The University of Kent has long needed a centralised system of creating events and displaying them on the main website. So a major piece of work we’ve been engaged with for a while now has been to build an events calendar system.
It will go live on 7th November at www.kent.ac.uk/calendar (currently restricted access)
Because you won’t yet be able to see the system working, I’ve included a few screenshots below. (They also help make this blog post look prettier.) Please do note that the events in the images below are just for testing purposes! So don’t rely on them being accurate until you seen the actual live system up and running at www.kent.ac.uk/calendar
Centralised and federated
A key feature of the new system is that it will allow users to add their own events to display on their own calendar sites, as well as submitting those events for inclusion in the central university events calendar. Once events have been created, approved, and marked for publishing, they then appear on the appropriate calendar on the university website. This could be on the central /calendar site, on a departmental site, or both. This is important, because for the first time users around the university will be able to manage their own events while allowing them to be easily reused elsewhere on the website.
Some of you might be thinking “I have a wordpress blog and that has a really nice events plugin”, etc, etc. Good for you. Well, we did consider that as an option, but while such plugins are great, they just didn’t allow the power and flexibility we wanted for this product. In particular, they typically lack the ability to have a range of events calendars for separate centres and departments at the university, each of which could offer up event suggestions to the central university events calendar. WordPress-like events plugins work really well for small-scale, localised requirements, but less well across an entire organisation.
The centralised/federated requirement entailed a relatively rich permissions system for administering and creating events. One which would know as soon as you log in who you are and what group, team, department you’re in, and would control the level of access you have for creating and approving events.
This got us to thinking about Microsoft Sharepoint. It’s used across the university as an intranet and document sharing tool. It integrates with our managed desktop PCs so it knows who you are and what you do. In fact it already has a bunch of powerful permissions and workflow tools and settings built in. What if we were to use that as the admin area for creating and managing events?

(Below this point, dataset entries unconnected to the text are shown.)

Relaxed structures: Sc2GaAlN4

One point defect at a time was put into Sc2GaAlN4: N vacancy (next to 6 Sc); N vacancy (next to 3 Al and 3 Ga); Sc-on-Ga antisite. The perfect cell has 32 atoms. Its lattice was held, and the atoms relaxed.

Sc2GaAlN4 (R3m), relaxed in PBE (VASP):
{"group": "R3m", "cell": {"a": 3.089, "c": 30.019}, "sites": [["Al", "3a", 0, 0, 0.0015], ["Ga", "3a", 0, 0, 0.7481], ["N", "3a", 0, 0, 0.121], ["N", "3a", 0, 0, 0.3726], ["N", "3a", 0, 0, 0.6303], ["N", "3a", 0, 0, 0.8753], ["Sc", "3a", 0, 0, 0.2531], ["Sc", "3a", 0, 0, 0.498]]}

A neutral N vacancy (next to 6 Sc) in Sc2GaAlN4 (R3m), 32-atom cell, relaxed in PBE (VASP):
{"group": "R3m", "cell": {"a": 6.178, "c": 30.019}, "sites": [["Al", "3a", 0, 0, 0.4988], ["Al", "9b", 0.168, 0.3359, 0.8317], ["Ga", "3a", 0, 0, 0.7519], ["Ga", "9b", 0.002, 0.501, 0.7522], ["N", "3a", 0, 0, 0.1276], ["N", "3a", 0, 0, 0.3785], ["N", "3a", 0, 0, 0.8696], ["N", "9b", 0.0001, 0.5, 0.6246], ["N", "9b", 0.0003, 0.5001, 0.1273], ["N", "9b", 0.0011, 0.5006, 0.3792], ["N", "9b", 0.1674, 0.3348, 0.2027], ["Sc", "3a", 0, 0, 0.0006], ["Sc", "3a", 0, 0, 0.2482], ["Sc", "9b", 0.0065, 0.5032, 0.0032], ["Sc", "9b", 0.1698, 0.3396, 0.5791]]}

A neutral N vacancy (next to 3 Al and 3 Ga) in Sc2GaAlN4 (R3m), 32-atom cell, relaxed in PBE (VASP):
31
Lattice="3.0889 5.3502 0 3.0889 -5.3502 0 0 -3.5668 -10.0063" pbc="T T T"
Al 3.076 -3.482 -9.962
Al 1.598 -0.952 -9.985
Al 4.554 -0.952 -9.985
N 3.076 -7.135 -8.98
N 1.554 -4.496 -8.964
N 4.598 -4.496 -8.964
N 3.076 -1.793 -8.896
Sc 3.076 -5.354 -7.586
Sc 1.526 -2.68 -7.55
Sc 4.626 -2.68 -7.55
Sc 3.076 0.005 -7.549
N 3.076 -3.559 -6.261
N 1.531 -0.884 -6.262
N 4.621 -0.884 -6.262
N 3.076 1.792 -6.262
Sc 3.076 -1.764 -4.962
Sc 6.165 -1.765 -4.963
Sc 4.612 -4.435 -4.946
Sc 4.629 0.915 -4.946
N 3.076 -5.298 -3.611
N 1.527 -2.629 -3.6
N 4.625 -2.629 -3.6
N 3.076 0.012 -3.604
Ga 1.471 -0.806 -2.502
Ga 4.681 -0.806 -2.502
Ga 3.076 -3.364 -2.371
Ga 3.076 1.797 -2.448
N 1.584 0.766 -1.151
N 4.568 0.766 -1.151
N 3.076 3.484 -1.157
Al 6.165 -0.031 -0.048

A neutral Sc-on-Ga antisite in Sc2GaAlN4 (R3m), 32-atom cell, relaxed in PBE (VASP):
{"group": "R3m", "cell": {"a": 6.178, "c": 30.019}, "sites": [["Al", "3a", 0, 0, 0.4975], ["Al", "9b", 0.1688, 0.3377, 0.8329], ["Ga", "9b", 0.0004, 0.5002, 0.7514], ["N", "3a", 0, 0, 0.1269], ["N", "3a", 0, 0, 0.3791], ["N", "3a", 0, 0, 0.6242], ["N", "3a", 0, 0, 0.8699], ["N", "9b", 0.0027, 0.5013, 0.8699], ["N", "9b", 0.0079, 0.504, 0.1287], ["N", "9b", 0.1668, 0.3336, 0.9576], ["N", "9b", 0.1675, 0.335, 0.711], ["Sc", "3a", 0, 0, 0.0011], ["Sc", "3a", 0, 0, 0.2475], ["Sc", "3a", 0, 0, 0.7545], ["Sc", "9b", 0.0003, 0.5002, 0.2467], ["Sc", "9b", 0.1667, 0.3334, 0.3348]]}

What indeed. After a few weeks’ playing around with the intricacies of Sharepoint, RDFa, SPARQL, ARC, our own Pantheon publishing framework, and a range of other technologies, we decided that it would work! So started a phase of agile development (more on this below) to produce a Sharepoint-based admin interface and a Pantheon-based frontend interface.

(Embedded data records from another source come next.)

Si 1.964 2.039 -6.851
Ge 11.729 -7.445 -6.831
Si 9.744 -6.121 -6.792
Si 2.038 -3.523 -6.827
H 6.836 -0.967 -6.786
Si 9.742 -0.855 -6.799
Ge 0.03 0.652 -6.776
Si 7.681 -2.204 -6.734
Ge 5.057 -3.111 -5.912
Si 2.313 -2.177 -4.924
Ge 0.185 -0.861 -4.871
Si 3.938 -0.482 -4.868
Si 9.738 0.555 -4.894
Si 9.9 -4.808 -4.844
Si 7.967 -3.489 -4.805
H 6.635 1.173 -4.836
H 6.946 -4.573 -4.654
H 5.316 -1.064 -4.738
Si 7.924 -2.148 -2.887
Ge 11.754 -2.085 -2.943
H 6.704 -1.284 -2.883
Si 9.78 -0.728 -2.919
Si 3.804 0.753 -2.905
H 5.007 -1.649 -1.234
Si 3.835 -0.73 -1.08

One interstitial Ge atom (Ge9H16Si32, charge -4), loosely relaxed in r2SCAN+rVV10:
57
Lattice="0 -5.4372 -7.765 0 5.4372 -7.765 11.7683 -2.7186 0" pbc="T T T"
Si 7.989 -2.277 -14.564
H 6.652 -1.603 -14.606
H 5.139 -1.644 -12.67
Si 8.064 -3.579 -12.611
Si 2.04 -2.04 -12.589
Si 3.974 -0.714 -12.592
Ge 0.137 -0.593 -12.515
Si 8.493 -0.07 -10.935
Si 7.766 -2.276 -10.705
H 6.283 -2.047 -10.693
Si 2.115 1.932 -10.655
H 5.189 -3.992 -10.642
Si 2.09 -3.361 -10.634
Ge 11.672 -1.784 -10.561
Si 4.025 0.593 -10.638
H 5.28 1.403 -10.582
Si 9.917 0.432 -8.922
H 6.837 1.188 -8.815
Si 8.134 1.943 -8.782
Ge 0.084 4.584 -8.776
Ge 0.155 -0.725 -8.735
Si 3.942 -0.698 -8.666
Si 2.095 3.289 -8.747
Si 9.923 -4.781 -8.644
Si 8.067 -3.351 -8.638
Si 2.079 -2.121 -8.643
H 5.161 -1.557 -8.59
H 6.859 -4.231 -8.501
H 6.999 -0.719 -7.319
Ge 11.751 -7.493 -6.853
Si 8.016 -1.739 -6.903
H 5.115 -3.916 -6.794
Si 10.011 -0.563 -6.802
Si 3.932 0.669 -6.757
Si 9.702 -6.11 -6.741
Si 3.917 -4.811 -6.749
Si 2.016 -3.462 -6.733
Ge 0.096 0.644 -6.746
H 5.17 1.511 -6.748
Si 2.051 2.043 -6.749
Si 7.974 -4.984 -5.393
Si 7.575 -2.789 -4.888
H 6.976 0.814 -4.92
H 6.093 -2.974 -4.821
Si 2.092 -2.116 -4.793
H 5.169 -1.424 -4.828
Ge 0.069 -0.785 -4.779
Si 3.904 -0.645 -4.825
Si 10.039 0.633 -4.803
Ge 10.453 -5.528 -4.516
Si 3.929 0.639 -2.869
Ge 0.15 0.686 -2.867
Si 8.071 -1.912 -2.774
Si 9.996 -0.616 -2.831
H 7.008 -0.908 -2.415
H 5.176 -1.506 -0.946
Si 3.923 -0.69 -0.931

One interstitial Ge atom (Ge9H16Si32, charge +1, atomic moments summing to 0.4 μB), loosely relaxed in r2SCAN+rVV10:
57
Lattice="0 -5.4372 -7.765 0 5.4372 -7.765 11.7683 -2.7186 0" pbc="T T T"
Si 7.841 -2.08 -14.569
H 6.642 -1.185 -14.571
Ge 11.74 -3.457 -12.639
Si 7.855 -3.402 -12.627
Si 1.947 -2.099 -12.612
H 5.069 -1.616 -12.621
Si 3.851 -0.751 -12.59
Si 1.945 -3.412 -10.677
Si 7.847 -2.055 -10.699
Ge 11.731 -2.017 -10.698
H 6.645 -1.163 -10.707
Si 9.746 -0.671 -10.687
Si 3.867 0.678 -10.738
H 5.077 1.558 -10.723
Si 1.948 2.023 -10.694
H 5.071 -3.869 -10.637
H 5.069 -1.536 -8.912
Si 1.939 -2.076 -8.751
Si 3.812 -0.65 -8.797
H 6.667 1.123 -8.765
Si 1.947 3.337 -8.76
Si 9.728 -4.781 -8.738
H 6.633 -4.232 -8.692
Ge 11.724 -3.458 -8.744
Si 7.845 -3.348 -8.74
Si 9.761 0.653 -8.742
Si 7.857 2.033 -8.746
Ge 11.741 1.979 -8.734
Ge 11.74 -7.431 -6.804
Si 9.731 -6.117 -6.803
Si 3.76 -4.961 -6.802
H 5.114 -4.22 -6.793
Si 1.992 -3.395 -6.802
Ge 4.977 -2.208 -6.815
Si 7.924 -2 -6.803
H 6.915 -0.857 -6.804
Si 9.849 -0.666 -6.801
Si 3.913 0.643 -6.803
Ge 0.029 0.701 -6.807
H 5.147 1.485 -6.811
Si 1.997 2.03 -6.803
Si 9.731 -4.779 -4.871
H 6.634 -4.232 -4.916
Ge 11.724 -3.453 -4.862
Si 7.846 -3.348 -4.868
Si 1.945 -2.072 -4.855
Si 9.759 0.655 -4.863
Si 3.819 -0.643 -4.806
H 6.663 1.127 -4.84
H 5.077 -1.521 -4.698
Si 7.846 -2.056 -2.907
Ge 11.732 -2.015 -2.905
H 6.641 -1.168 -2.899
Si 9.744 -0.673 -2.92
Si 3.865 0.682 -2.865
H 5.069 -1.615 -0.987
Si 3.85 -0.751 -1.013

One interstitial Ge atom (Ge9H16Si32, charge -1, atomic moments summing to 0.4 μB), loosely relaxed in r2SCAN+rVV10:
57
Lattice="0 -5.4372 -7.765 0 5.4372 -7.765 11.7683 -2.7186 0" pbc="T T T"
Si 7.862 -2.106 -14.566
H 6.625 -1.265 -14.583
Ge 11.715 -3.494 -12.651
Si 7.874 -3.435 -12.627
Si 1.912 -2.136 -12.63
H 4.978 -1.715 -12.603
Si 3.802 -0.789 -12.645
Si 1.899 -3.396 -10.653
Si 7.911 -2.096 -10.696
H 6.718 -1.197 -10.719
Si 9.815 -0.723 -10.702
Si 3.867 0.581 -10.725
Ge 0.024 0.659 -10.702
H 5.095 1.44 -10.727
Si 2.012 1.999 -10.729
H 4.991 -3.786 -10.582
H 5.144 -1.524 -8.883
H 6.697 -4.342 -8.824
Si 7.875 -3.421 -8.755
Si 3.897 -0.713 -8.76
Si 1.962 3.329 -8.801
Si 9.776 -4.812 -8.742
Si 1.994 -2.112 -8.706
Ge 0.017 -0.778 -8.74
Si 9.783 0.582 -8.739
H 6.686 1.101 -8.724
Ge 11.747 1.942 -8.743
Si 7.896 1.982 -8.731
H 4.414 -2.071 -6.911
Si 3.89 0.686 -6.853
H 5.063 1.618 -6.888
Ge 11.726 -7.459 -6.814
Si 9.747 -6.141 -6.794
Si 3.836 -4.952 -6.833
Si 2.001 -3.501 -6.803
Si 7.861 -2.158 -6.771
H 6.824 -1.08 -6.774
Si 9.794 -0.772 -6.808
Ge 0.027 0.661 -6.801
Si 1.977 2.024 -6.845
Ge 5.14 -3.168 -6.005
Si 9.9 -4.803 -4.857
Si 2.148 -2.108 -4.895
Ge 0.127 -0.799 -4.872
Si 9.75 0.583 -4.879
Si 7.965 -3.5 -4.847
Si 3.907 -0.52 -4.847
H 6.647 1.146 -4.837
H 6.993 -4.631 -4.748
H 5.261 -1.136 -4.702
Si 7.889 -2.157 -2.921
Ge 11.737 -2.07 -2.931
H 6.672 -1.291 -2.921
Si 9.756 -0.725 -2.918
Si 3.809 0.736 -2.892
H 5.036 -1.624 -1.163
Si 3.845 -0.724 -1.054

We decided after some initial testing and trials that the best way to hook up Sharepoint with Pantheon was to build an intermediary system which pulls data out of Sharepoint and put it into a relational database – in this case MySQL. We gave this intermediary the not unimaginative title of “The Slurper“. The Pantheon frontend code would then use the MySQL db as its data source directly. Nginx caching would then help sort out any performance issues that might arise from using direct db calls.

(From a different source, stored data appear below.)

Zn 0.556 1.318 0.2
O 5.53 3.89 0.17
O 8.567 7.75 0.185
Al 10.687 4.572 0.359
Zn 2.274 6.947 0.359
Zn 10.525 7.899 0.43
Zn 5.098 8.638 0.394
Ga 6.65 0.495 0.52
O 7.005 9.724 0.6
In 7.565 5.813 0.662
O 3.215 8.83 0.793
Zn 8.627 2.305 1.41
O 2.999 5.59 1.447
O 6.024 7.194 1.441
O 3.969 1.875 1.711
O 10.426 1.551 1.836
O 6.888 1.357 2.131
O 7.769 3.979 2.062
O 0.874 7.599 2.093
In 7.751 8.445 2.137
O 10.853 4.464 2.152
In 5.721 3.183 2.262
Zn 4.473 6.508 2.375
Zn 1.355 5.696 2.569
O 8.713 6.6 2.584
Zn 2.365 8.879 2.613
Zn 10.691 10.889 2.782
Ga 3.066 0.945 3.039
O 9.543 9.349 2.995
O 1.675 10.674 3.036
Zn 0.34 2.766 3.167
O 4.891 4.86 3.31
Zn 10.484 7.655 3.506
In 8.959 4.804 3.631
O 3.807 7.9 3.614
O 6.966 9.576 3.681
O 2.165 2.405 3.823
O 4.411 10.968 3.825
Zn 6.34 0.605 3.854
O 5.484 2.483 4.397
O 1.957 5.452 4.441
Zn 5.247 8.982 4.415
In 3.446 3.837 4.626
Ga 8.666 9.994 4.643
O 10.214 3.362 4.716
O 10.307 0.157 4.806
Zn 5.773 5.743 4.801
O 0.968 8.4 4.831
O 9.963 6.328 5.053
Zn 2.628 7.277 5.054
Zn 1.112 10.36 5.066
O 7.583 4.993 5.271
O 7.676 0.411 5.396
O 6.391 7.373 5.545
Zn 4.326 0.553 5.689
In 0.386 4.826 5.74
Zn 9.433 1.557 5.912
Ga 8.164 6.842 5.913
O 8.935 8.654 5.9
O 4.655 4.662 6.064
O 2.46 0.23 6.181
In 6.466 3.235 6.157
O 5.034 9.744 6.219
In 10.825 7.999 6.564
O 1.831 3.559 6.66
O 3.289 7.687 6.819
Zn 1.486 1.639 6.939
Zn 6.64 10.736 6.926
O 5.427 1.436 7.071
O 8.217 2.479 7.135
Zn 5.348 8.073 7.151
O 0.576 6.175 7.415
Zn 2.893 9.591 7.371
O 10.715 1.458 7.609
O 0.871 9.4 7.621
O 8.678 6.804 7.755
Zn 4.656 5.082 7.934
O 6.225 4.012 8.201
Zn 2.328 6.805 8.2
Zn 9.688 2.852 8.525
Ga 1.955 3.799 8.506
O 5.573 6.719 8.508
O 6.761 9.565 8.472
Zn 4.21 1.198 8.556
Zn 0.079 10.822 8.633
Zn 6.97 2.308 8.737
Zn 7.278 5.585 8.818
Zn 10.201 5.715 8.861
O 2.566 2.12 8.957
O 3.877 10.295 8.952
O 3.108 5.098 9.11
In 8.406 8.46 9.117
O 8.775 4.455 9.35
O 0.368 4.02 9.371
O 9.514 10.13 9.691
O 5.658 1.426 9.943
O 2.404 7.67 9.872
O 8.523 2.029 10.063
Zn 5.68 10.306 10.051
O 10.354 7.156 10.184
Zn 5.586 7.544 10.188
O 1.152 10.972 10.293
O 7.475 7.077 10.44
In 2.809 9.599 10.662
Ga 8.516 0.349 10.778
In 2.148 1.686 11.022
Ga 1.004 7.277 10.951
Ga 8.398 3.675 11.074
Zn 3.407 5.084 11.074
O 6.575 3.957 11.345
Zn 0.332 4.362 11.305
O 4.727 8.776 11.266
Ga 5.409 2.493 11.398
Zn 10.763 10.006 11.407
O 7.121 10.369 11.356
O 3.71 3.223 11.623
Zn 8.947 6.954 11.733
O 3.487 0.275 11.825
O 9.57 4.953 11.835
O 1.653 5.76 11.948
O 1.153 8.775 12.005
O 0.682 2.661 12.147
O 9.684 0.392 12.197
O 4.757 5.96 12.384
O 9.382 8.63 12.666
Zn 6.594 5.25 12.814
O 8.429 2.683 12.893
Zn 4.769 8 13.023
Zn 7.777 9.653 13.027
O 5.61 1.628 13.132
Ga 10.14 1.95 13.11
H 4.303 5.737 13.217
Al 4.099 0.525 13.43
O 8.029 6.236 13.645
Zn 0.01 8.592 13.665
Zn 9.637 5.195 13.787
Al 1.915 6.087 13.763
O 2.988 7.496 13.869
Zn 4.25 3.275 13.969
Ga 7.083 2.4 14.126
O 6.375 8.352 14.122
O 3.143 1.694 14.242
Zn 1.498 2.692 14.165
O 0.245 6.645 14.223
O 6.137 4.061 14.348
O 2.647 4.543 14.295
O 4.223 9.955 14.349
O 0.176 1.196 14.374
O 10.552 3.699 14.411
O 7.199 10.695 14.596
O 1.23 9.595 14.828
Al 7.597 7.329 14.995
Al 2.838 8.874 14.961
Al 5.814 9.78 15.283
Al 0.348 10.973 15.543
O 7.795 1.917 15.768
O 9.163 7.753 15.841
O 9.685 10.393 15.939
Al 8.128 0.209 15.983
O 4.274 5.691 16.015
Al 10.97 6.8 16.022
O 4.557 3.221 16.144
Al 10.749 3.763 16.141
Al 5.888 4.795 16.064
Al 3.038 4.329 16.175
H 1.55 6.078 16.168
O 6.751 6.41 16.203
O 1.498 3.259 16.265
O 5.32 0.138 16.569
O 10.069 5.387 16.58
O 3.156 8.324 16.592
O 6.514 8.933 16.704
O 0.879 0.532 17.04
O 7.379 4.17 16.993
Al 9.717 8.986 17.011
Al 4.827 1.767 17.125
O 0.317 8.217 17.097
O 9.836 2.853 17.271
Al 1.597 1.977 17.548
Al 3.572 6.487 17.489
Al 7.939 2.52 17.552
Al 8.569 5.322 17.595
O 7.745 0.092 17.735
Al 6.446 7.464 17.806
O 3.271 1.525 17.939
O 3 4.756 17.912
Al 1.908 8.625 17.868
Al 6.111 10.27 18.012
O 6.145 2.352 18.201
O 5.081 6.498 18.446
O 7.816 6.608 18.548
O 2.454 7.189 18.663
O 9.437 9.446 18.69
O 2.232 10.038 18.829
O 1.086 2.939 18.928
O 8.756 1.934 19.147
Al 10.193 3.067 19.143
O 9.188 4.579 19.133
O 5.926 8.809 19.05
O 5.107 0.152 19.34
Al 8.941 0.171 19.28
Al 3.342 0.339 19.265
Al 2.493 4.186 19.497
Al 5.747 3.101 19.735
O 3.941 3.122 20.087
O 6.478 4.691 20.074
O 1.133 5.292 20.088
Al 5.21 5.921 20.122
O 0.725 8.416 20.117
Al 9.993 8.516 20.079
Al 8.193 5.627 20.186
O 10.672 0.264 20.258
Al 2.023 6.958 20.364
Al 1.184 10.147 20.425
O 9.325 7.008 20.483
O 3.573 5.585 20.644
Al 5.024 8.648 20.583
O 7.743 10.794 20.567
O 2.445 0.427 20.791
Al 6.105 0.359 20.915
O 10.543 3.025 20.968
O 3.295 8.343 20.993
O 5.894 2.085 21.162
O 5.862 7.171 21.196
Al 0.578 4.359 21.449
Al 10.748 1.422 21.694
O 9.532 9.197 21.662
O 5.283 9.984 21.672
Al 4.232 2.646 21.852
O 8.383 5.55 22.047
O 2.204 3.75 22.055
O 1.829 6.639 22.159
Al 9.031 7.299 22.214
Al 8.399 10.476 22.244
O 0.951 10.07 22.355
O 9.23 1.12 22.528
Al 3.291 5.341 22.529
Al 2.353 0.318 22.589
O 3.96 1.151 22.772
O 4.718 4.096 22.814
Al 2.969 8.078 22.77
O 6.827 0.329 22.984
O 1.07 1.609 22.957
O 10.797 4.808 22.987
O 7.633 7.95 23.015
Al 5.975 7.23 23.101
O 4.211 6.839 23.169
O 10.438 7.498 23.299
O 7.557 3.379 23.401
Al 8.963 4.573 23.357
Al 10.617 9.319 23.388
Al 5.063 10.564 23.404
O 3.251 9.852 23.507
Al 7.896 1.66 23.555
Al 0.817 6.354 23.678
Al 1.651 3.259 23.793
O 8.961 9.952 23.913
Al 6.045 4.219 24
O 2.286 5.09 24.104
O 5.755 8.873 24.109
O 6.537 5.885 24.215
O 1.934 7.869 24.244
Al 7.705 8.888 24.574
O 3.035 2.734 24.764
Al 2.124 9.572 25.035
O 5.054 0.412 25.096
O 0.403 3.152 25.125
O 9.078 4.725 25.14
O 0.3 9.554 25.1
O 8.015 1.47 25.28
O 0.35 6.139 25.447

A periodic cell (Al52Ga11H2In11O154Zn44), relaxed in r2SCAN:
274
Lattice="11 0 0 0 11 0 0 0 25.5228" pbc="T T T"
Al 3.616 1.358 0.062
Zn 3.561 4.4 0.059
Zn 0.545 1.329 0.214
O 5.515 3.901 0.181
O 8.553 7.751 0.176
Al 10.68 4.576 0.362
Zn 2.231 6.987 0.408
Zn 10.506 7.909 0.449
Zn 5.081 8.64 0.398
Ga 6.637 0.504 0.526
O 6.996 9.734 0.589
In 7.553 5.811 0.681
O 3.203 8.856 0.802
Zn 8.606 2.309 1.435
O 2.98 5.603 1.446
O 5.999 7.198 1.437
O 3.943 1.879 1.717
O 10.41 1.558 1.833
O 6.862 1.372 2.129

The slurper was actually key to the whole process because it had to be lightweight enough to run very frequently (every minute) to allow the frontend event listings to keep up to date with backend edits. Obviously with potentially thousands of events in Sharepoint, it just wouldn’t be practical to pull out every single event every minute into a database without slowing Sharepoint down for all the other tasks it has to perform in our organisation. The trick then was to make sure the only events to get pulled out would be those that had been added, deleted, or modified since the last update a minute ago. Also, in case a lot of events got added simultaneously the slurper was throttled to pulling 10 events a minute. Although this means it might get behind when lots of new events are added, it should still catch up with itself fairly quickly, and it would never put unrealistic demands on Sharepoint.
I mentioned the term agile development above. I really don’t want to go into the details of agile methodologies here, but I do want to mention it briefly because I feel it was important to the development process for the events calendar and what I feel is its overall positive outcome.
Suffice it to say that the events calendar product was our first foray into the world of an agile project management methodology – specifically Scrum (or perhaps more accurately Scrum-but). The idea is that we work not on projects but on products; we work in very carefully timeboxed two-week sprints; and we work with the aim that at the end of each sprint we deliver the most important new features of the product at that time.
Although we were learning a lot as we were going along, the end result is I think a much more efficient process of producing and maintaining a product. Agile does not mean easy. It does not mean “make cool stuff up as you go along”. It’s a very tightly controlled and transparent approach. But it works very well when done properly, and you have good buy-in from your customers.
The initial deployment of the events calendar will be relatively limited in scope. Once we’re more confident that it’s all working well and – most importantly – easy for people to use, it’ll start to get opened up to a wider audience. As with all products developed in an agile framework, they are never fully completed, and development on the product is always ongoing.